Task to complete:
Using the records below, quote only the span that opens with the line containing "Mg2Zn3S3Te2 & R3m" and closes with the line containing "Sr2AuO2Br & R-3m", exactly and inclusively.

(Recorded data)

------------------------------------------------------------

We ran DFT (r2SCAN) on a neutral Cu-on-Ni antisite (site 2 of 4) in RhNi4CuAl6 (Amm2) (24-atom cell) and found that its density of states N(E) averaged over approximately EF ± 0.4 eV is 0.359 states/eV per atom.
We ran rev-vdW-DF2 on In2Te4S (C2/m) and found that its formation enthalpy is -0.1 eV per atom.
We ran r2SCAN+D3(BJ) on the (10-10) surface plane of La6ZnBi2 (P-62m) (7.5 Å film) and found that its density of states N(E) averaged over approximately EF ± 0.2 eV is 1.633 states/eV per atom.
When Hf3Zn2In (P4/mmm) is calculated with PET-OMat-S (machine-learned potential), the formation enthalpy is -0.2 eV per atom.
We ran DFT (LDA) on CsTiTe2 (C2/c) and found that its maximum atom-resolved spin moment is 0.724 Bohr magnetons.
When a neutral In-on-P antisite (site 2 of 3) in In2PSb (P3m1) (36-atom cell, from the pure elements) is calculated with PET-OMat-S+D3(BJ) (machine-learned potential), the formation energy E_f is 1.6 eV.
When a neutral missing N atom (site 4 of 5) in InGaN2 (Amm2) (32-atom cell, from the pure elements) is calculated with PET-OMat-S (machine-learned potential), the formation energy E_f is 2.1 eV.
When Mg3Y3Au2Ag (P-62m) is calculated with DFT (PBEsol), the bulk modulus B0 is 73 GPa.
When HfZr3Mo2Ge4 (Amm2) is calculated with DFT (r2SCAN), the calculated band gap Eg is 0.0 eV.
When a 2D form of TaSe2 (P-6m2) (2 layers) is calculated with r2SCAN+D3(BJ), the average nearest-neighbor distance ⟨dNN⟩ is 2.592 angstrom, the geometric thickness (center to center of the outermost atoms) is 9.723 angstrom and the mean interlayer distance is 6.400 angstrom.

------------------------------------------------------------

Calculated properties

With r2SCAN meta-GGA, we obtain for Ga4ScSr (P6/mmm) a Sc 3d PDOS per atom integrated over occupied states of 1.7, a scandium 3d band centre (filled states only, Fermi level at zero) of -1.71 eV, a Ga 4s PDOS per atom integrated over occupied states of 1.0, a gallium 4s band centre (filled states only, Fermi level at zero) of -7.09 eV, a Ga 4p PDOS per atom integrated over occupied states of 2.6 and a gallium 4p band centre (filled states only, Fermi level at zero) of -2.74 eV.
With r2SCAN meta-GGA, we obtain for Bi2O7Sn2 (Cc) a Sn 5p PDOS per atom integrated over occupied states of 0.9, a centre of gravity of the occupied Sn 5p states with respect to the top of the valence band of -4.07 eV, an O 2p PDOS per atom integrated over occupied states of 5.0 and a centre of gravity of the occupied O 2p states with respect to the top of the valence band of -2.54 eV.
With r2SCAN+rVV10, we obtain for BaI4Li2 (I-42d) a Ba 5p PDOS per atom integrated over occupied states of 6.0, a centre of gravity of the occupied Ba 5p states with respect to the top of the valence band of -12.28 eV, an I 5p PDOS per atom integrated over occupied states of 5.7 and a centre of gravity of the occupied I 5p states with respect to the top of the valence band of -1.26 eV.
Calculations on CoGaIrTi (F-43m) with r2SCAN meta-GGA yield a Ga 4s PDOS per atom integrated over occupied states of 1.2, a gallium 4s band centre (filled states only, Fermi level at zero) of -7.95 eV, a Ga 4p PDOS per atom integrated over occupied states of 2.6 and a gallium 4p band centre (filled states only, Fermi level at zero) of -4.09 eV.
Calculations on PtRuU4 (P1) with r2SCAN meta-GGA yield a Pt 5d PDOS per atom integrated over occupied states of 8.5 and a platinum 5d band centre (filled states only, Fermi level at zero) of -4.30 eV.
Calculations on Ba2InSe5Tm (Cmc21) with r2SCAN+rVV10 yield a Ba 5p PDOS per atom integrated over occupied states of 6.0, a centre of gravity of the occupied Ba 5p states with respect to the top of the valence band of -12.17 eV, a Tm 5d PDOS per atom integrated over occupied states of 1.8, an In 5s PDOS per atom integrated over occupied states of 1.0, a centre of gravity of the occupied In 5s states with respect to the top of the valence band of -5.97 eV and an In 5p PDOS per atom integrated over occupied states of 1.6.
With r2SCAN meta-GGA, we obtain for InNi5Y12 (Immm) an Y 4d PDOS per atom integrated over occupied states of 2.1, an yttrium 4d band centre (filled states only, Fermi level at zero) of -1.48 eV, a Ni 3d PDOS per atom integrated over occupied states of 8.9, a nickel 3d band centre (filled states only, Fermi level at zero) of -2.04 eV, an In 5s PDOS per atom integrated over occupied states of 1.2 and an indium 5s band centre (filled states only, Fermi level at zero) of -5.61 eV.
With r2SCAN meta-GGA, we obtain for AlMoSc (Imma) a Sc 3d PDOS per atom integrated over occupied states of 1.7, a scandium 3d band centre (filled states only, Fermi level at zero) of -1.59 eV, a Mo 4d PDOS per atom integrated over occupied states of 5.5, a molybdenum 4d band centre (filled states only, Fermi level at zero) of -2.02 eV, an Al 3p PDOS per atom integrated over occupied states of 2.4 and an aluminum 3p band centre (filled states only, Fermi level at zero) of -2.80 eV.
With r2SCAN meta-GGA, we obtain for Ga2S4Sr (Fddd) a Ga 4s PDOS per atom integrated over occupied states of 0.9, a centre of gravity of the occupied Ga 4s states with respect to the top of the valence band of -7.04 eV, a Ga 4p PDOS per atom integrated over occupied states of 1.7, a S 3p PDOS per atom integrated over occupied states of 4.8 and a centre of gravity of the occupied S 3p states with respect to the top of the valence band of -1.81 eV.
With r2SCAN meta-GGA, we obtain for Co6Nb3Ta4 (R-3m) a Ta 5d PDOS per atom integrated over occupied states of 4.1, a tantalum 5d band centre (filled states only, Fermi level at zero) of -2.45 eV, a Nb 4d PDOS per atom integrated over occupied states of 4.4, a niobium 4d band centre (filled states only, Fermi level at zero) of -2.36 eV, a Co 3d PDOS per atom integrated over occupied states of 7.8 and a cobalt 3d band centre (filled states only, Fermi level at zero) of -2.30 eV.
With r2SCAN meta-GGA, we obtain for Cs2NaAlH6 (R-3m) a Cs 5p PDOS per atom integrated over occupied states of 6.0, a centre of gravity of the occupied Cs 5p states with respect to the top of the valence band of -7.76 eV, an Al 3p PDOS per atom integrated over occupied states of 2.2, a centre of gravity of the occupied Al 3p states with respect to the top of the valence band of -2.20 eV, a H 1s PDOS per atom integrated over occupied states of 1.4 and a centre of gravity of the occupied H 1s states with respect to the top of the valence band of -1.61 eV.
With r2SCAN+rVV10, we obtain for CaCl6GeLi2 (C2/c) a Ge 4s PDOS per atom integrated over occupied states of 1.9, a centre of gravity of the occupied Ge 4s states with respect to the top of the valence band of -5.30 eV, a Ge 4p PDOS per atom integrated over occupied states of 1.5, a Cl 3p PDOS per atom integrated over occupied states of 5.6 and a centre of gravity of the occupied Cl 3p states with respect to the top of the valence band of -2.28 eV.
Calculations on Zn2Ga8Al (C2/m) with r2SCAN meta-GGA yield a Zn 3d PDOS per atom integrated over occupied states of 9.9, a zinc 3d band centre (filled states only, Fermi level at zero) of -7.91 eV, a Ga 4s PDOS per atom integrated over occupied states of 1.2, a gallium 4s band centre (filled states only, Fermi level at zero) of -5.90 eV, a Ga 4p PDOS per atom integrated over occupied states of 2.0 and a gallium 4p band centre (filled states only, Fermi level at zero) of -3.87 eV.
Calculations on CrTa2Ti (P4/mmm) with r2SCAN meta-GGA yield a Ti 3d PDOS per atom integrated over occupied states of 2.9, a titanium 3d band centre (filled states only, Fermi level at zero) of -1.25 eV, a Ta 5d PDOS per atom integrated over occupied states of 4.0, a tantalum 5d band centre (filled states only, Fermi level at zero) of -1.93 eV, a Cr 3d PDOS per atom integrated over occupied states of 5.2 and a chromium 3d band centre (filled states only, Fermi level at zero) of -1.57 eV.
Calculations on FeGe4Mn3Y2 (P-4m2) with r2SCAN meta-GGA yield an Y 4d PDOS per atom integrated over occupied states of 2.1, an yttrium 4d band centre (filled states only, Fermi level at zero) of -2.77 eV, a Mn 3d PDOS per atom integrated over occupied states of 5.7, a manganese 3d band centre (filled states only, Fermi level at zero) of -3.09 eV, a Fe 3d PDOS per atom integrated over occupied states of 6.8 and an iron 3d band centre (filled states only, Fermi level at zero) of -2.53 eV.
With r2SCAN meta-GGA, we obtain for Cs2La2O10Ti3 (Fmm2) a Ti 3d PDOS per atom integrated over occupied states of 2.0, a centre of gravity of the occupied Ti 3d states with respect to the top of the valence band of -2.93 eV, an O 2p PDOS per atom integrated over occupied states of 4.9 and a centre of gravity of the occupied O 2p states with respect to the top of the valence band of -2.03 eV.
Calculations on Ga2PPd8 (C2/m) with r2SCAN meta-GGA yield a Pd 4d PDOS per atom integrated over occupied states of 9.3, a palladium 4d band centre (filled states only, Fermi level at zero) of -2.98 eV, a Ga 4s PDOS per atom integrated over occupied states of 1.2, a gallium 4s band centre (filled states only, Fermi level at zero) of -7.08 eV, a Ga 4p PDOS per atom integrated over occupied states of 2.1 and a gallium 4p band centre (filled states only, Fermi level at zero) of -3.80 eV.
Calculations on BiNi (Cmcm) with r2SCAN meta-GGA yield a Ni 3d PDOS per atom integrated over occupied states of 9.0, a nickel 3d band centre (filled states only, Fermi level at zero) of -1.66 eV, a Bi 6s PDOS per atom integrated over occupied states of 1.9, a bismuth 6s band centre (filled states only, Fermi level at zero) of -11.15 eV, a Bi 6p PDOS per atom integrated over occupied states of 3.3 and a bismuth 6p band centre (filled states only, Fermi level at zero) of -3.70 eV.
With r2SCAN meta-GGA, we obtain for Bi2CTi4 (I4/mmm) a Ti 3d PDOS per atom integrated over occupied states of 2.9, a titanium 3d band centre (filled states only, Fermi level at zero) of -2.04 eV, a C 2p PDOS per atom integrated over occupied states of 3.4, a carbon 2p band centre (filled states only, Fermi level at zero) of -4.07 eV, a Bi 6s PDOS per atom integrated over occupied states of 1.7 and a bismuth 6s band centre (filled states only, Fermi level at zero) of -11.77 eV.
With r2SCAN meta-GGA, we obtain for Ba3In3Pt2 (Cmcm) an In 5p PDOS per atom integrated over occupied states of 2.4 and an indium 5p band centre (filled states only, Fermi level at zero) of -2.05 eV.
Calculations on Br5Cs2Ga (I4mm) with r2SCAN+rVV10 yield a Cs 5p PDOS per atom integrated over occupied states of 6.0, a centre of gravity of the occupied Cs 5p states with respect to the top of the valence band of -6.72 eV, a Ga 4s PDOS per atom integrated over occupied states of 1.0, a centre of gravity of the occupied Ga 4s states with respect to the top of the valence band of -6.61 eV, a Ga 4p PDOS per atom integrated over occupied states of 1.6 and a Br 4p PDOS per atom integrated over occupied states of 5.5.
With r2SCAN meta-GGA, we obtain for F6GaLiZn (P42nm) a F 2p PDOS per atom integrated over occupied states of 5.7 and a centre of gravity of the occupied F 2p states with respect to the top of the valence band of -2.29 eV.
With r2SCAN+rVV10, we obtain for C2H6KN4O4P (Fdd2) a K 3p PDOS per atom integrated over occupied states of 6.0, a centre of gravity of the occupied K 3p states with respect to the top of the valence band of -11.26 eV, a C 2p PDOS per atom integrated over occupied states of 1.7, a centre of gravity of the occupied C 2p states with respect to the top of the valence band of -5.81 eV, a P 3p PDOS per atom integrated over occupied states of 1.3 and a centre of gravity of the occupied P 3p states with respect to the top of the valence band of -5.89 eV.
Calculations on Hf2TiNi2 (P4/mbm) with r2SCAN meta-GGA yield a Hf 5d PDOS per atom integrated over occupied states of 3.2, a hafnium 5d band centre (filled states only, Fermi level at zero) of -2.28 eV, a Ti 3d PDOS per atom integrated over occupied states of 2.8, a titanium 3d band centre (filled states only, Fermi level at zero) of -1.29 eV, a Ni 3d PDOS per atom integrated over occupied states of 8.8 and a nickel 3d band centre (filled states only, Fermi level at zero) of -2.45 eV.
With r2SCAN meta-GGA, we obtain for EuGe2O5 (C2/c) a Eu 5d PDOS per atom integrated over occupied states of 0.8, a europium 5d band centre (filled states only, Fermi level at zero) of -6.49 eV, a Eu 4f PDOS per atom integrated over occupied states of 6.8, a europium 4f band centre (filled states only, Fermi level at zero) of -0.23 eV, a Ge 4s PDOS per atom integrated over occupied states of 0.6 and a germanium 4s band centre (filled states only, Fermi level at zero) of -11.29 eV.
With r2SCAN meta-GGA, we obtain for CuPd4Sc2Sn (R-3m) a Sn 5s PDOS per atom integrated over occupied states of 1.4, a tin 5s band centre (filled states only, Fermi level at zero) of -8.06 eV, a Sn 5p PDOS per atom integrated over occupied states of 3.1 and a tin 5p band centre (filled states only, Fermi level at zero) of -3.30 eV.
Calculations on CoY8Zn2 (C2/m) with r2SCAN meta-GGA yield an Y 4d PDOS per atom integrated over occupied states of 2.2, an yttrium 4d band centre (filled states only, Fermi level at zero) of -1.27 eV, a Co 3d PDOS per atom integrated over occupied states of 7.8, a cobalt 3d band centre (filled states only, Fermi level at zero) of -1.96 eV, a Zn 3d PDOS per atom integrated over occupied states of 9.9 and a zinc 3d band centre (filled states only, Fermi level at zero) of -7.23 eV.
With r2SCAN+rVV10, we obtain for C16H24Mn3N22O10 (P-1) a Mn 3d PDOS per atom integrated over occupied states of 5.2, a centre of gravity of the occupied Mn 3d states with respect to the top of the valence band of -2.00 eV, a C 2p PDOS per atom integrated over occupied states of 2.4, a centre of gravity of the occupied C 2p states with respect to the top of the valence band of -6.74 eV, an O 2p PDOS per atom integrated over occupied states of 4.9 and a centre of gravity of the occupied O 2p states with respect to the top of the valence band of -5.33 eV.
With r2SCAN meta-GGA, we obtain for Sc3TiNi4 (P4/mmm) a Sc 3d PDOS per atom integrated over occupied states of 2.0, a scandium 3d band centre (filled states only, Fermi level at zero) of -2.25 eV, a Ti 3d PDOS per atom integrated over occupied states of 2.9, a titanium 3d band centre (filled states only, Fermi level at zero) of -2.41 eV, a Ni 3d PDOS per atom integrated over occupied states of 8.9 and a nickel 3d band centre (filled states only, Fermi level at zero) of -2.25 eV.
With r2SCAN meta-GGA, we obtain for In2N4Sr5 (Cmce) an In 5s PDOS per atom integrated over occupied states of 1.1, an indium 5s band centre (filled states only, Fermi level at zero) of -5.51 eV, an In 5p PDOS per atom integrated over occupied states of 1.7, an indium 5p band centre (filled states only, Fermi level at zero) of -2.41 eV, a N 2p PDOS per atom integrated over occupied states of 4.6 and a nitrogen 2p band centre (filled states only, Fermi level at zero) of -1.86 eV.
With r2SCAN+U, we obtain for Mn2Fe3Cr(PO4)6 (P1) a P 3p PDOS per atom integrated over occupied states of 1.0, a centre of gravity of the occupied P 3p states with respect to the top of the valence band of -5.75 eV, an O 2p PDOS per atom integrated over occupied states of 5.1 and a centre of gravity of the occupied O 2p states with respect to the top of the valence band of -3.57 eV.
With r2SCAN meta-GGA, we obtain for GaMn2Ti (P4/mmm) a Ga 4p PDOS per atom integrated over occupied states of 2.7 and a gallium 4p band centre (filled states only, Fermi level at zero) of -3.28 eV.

------------------------------------------------------------

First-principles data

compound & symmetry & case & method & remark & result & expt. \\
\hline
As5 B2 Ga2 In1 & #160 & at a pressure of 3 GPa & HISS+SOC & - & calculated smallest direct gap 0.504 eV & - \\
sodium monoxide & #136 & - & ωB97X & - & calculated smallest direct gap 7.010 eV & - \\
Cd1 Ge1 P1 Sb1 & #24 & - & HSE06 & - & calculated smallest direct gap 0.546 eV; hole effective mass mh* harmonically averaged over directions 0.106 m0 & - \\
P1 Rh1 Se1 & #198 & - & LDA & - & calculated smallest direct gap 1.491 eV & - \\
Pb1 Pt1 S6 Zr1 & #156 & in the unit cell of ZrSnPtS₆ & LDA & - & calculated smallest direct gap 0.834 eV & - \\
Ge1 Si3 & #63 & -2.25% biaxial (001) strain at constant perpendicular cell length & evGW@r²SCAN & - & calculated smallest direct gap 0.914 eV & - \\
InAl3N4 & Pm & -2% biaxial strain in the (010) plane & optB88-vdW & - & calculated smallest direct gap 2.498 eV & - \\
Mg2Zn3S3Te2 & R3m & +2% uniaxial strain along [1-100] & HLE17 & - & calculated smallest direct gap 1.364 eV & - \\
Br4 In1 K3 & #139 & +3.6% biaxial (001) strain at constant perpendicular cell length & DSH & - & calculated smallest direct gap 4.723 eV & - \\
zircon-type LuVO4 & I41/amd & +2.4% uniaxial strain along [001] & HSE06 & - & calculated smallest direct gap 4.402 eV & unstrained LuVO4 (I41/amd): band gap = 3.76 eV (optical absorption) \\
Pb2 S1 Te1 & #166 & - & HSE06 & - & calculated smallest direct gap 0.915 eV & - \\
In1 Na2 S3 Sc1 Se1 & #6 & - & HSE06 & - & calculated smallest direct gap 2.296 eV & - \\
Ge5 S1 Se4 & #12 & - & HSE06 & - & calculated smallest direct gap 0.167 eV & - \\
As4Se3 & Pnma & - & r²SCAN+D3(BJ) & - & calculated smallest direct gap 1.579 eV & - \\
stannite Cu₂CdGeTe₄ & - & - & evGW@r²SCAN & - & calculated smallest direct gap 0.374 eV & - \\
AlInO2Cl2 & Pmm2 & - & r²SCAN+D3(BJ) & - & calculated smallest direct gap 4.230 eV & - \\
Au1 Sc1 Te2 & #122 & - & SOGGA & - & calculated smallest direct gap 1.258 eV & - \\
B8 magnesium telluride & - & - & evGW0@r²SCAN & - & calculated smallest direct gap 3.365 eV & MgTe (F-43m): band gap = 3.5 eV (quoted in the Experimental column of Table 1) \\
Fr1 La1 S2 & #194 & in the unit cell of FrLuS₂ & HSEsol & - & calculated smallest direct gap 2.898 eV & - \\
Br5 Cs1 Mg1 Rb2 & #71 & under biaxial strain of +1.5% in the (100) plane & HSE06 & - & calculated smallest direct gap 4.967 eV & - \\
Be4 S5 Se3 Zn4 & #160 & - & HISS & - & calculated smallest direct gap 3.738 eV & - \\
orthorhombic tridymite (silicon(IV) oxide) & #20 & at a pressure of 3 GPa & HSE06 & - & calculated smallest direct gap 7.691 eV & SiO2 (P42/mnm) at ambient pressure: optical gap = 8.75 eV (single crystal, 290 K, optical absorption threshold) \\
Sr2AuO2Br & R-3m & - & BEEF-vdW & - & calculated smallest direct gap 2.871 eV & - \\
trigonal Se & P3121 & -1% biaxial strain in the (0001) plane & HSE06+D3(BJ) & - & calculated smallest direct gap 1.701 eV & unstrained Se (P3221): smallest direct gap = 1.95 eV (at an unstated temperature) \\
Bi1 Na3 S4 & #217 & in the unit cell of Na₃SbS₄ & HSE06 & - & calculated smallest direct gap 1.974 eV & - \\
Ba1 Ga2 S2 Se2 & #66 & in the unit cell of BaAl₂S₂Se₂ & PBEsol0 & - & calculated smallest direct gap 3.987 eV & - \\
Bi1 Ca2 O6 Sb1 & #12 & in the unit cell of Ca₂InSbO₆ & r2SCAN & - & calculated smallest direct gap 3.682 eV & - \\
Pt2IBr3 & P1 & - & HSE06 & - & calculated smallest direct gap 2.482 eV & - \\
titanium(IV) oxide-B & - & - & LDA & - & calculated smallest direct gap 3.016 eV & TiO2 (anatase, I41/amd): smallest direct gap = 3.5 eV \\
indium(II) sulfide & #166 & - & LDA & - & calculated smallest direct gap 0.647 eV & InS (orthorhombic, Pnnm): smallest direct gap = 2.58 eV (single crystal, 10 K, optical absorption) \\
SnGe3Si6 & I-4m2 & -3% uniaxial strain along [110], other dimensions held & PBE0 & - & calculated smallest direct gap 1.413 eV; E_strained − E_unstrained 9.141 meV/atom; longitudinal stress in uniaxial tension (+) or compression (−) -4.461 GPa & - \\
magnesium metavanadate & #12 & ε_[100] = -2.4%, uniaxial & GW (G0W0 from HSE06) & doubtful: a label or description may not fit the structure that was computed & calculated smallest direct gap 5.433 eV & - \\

------------------------------------------------------------

Result of the task:
Mg2Zn3S3Te2 & R3m & +2% uniaxial strain along [1-100] & HLE17 & - & calculated smallest direct gap 1.364 eV & - \\
Br4 In1 K3 & #139 & +3.6% biaxial (001) strain at constant perpendicular cell length & DSH & - & calculated smallest direct gap 4.723 eV & - \\
zircon-type LuVO4 & I41/amd & +2.4% uniaxial strain along [001] & HSE06 & - & calculated smallest direct gap 4.402 eV & unstrained LuVO4 (I41/amd): band gap = 3.76 eV (optical absorption) \\
Pb2 S1 Te1 & #166 & - & HSE06 & - & calculated smallest direct gap 0.915 eV & - \\
In1 Na2 S3 Sc1 Se1 & #6 & - & HSE06 & - & calculated smallest direct gap 2.296 eV & - \\
Ge5 S1 Se4 & #12 & - & HSE06 & - & calculated smallest direct gap 0.167 eV & - \\
As4Se3 & Pnma & - & r²SCAN+D3(BJ) & - & calculated smallest direct gap 1.579 eV & - \\
stannite Cu₂CdGeTe₄ & - & - & evGW@r²SCAN & - & calculated smallest direct gap 0.374 eV & - \\
AlInO2Cl2 & Pmm2 & - & r²SCAN+D3(BJ) & - & calculated smallest direct gap 4.230 eV & - \\
Au1 Sc1 Te2 & #122 & - & SOGGA & - & calculated smallest direct gap 1.258 eV & - \\
B8 magnesium telluride & - & - & evGW0@r²SCAN & - & calculated smallest direct gap 3.365 eV & MgTe (F-43m): band gap = 3.5 eV (quoted in the Experimental column of Table 1) \\
Fr1 La1 S2 & #194 & in the unit cell of FrLuS₂ & HSEsol & - & calculated smallest direct gap 2.898 eV & - \\
Br5 Cs1 Mg1 Rb2 & #71 & under biaxial strain of +1.5% in the (100) plane & HSE06 & - & calculated smallest direct gap 4.967 eV & - \\
Be4 S5 Se3 Zn4 & #160 & - & HISS & - & calculated smallest direct gap 3.738 eV & - \\
orthorhombic tridymite (silicon(IV) oxide) & #20 & at a pressure of 3 GPa & HSE06 & - & calculated smallest direct gap 7.691 eV & SiO2 (P42/mnm) at ambient pressure: optical gap = 8.75 eV (single crystal, 290 K, optical absorption threshold) \\
Sr2AuO2Br & R-3m & - & BEEF-vdW & - & calculated smallest direct gap 2.871 eV & - \\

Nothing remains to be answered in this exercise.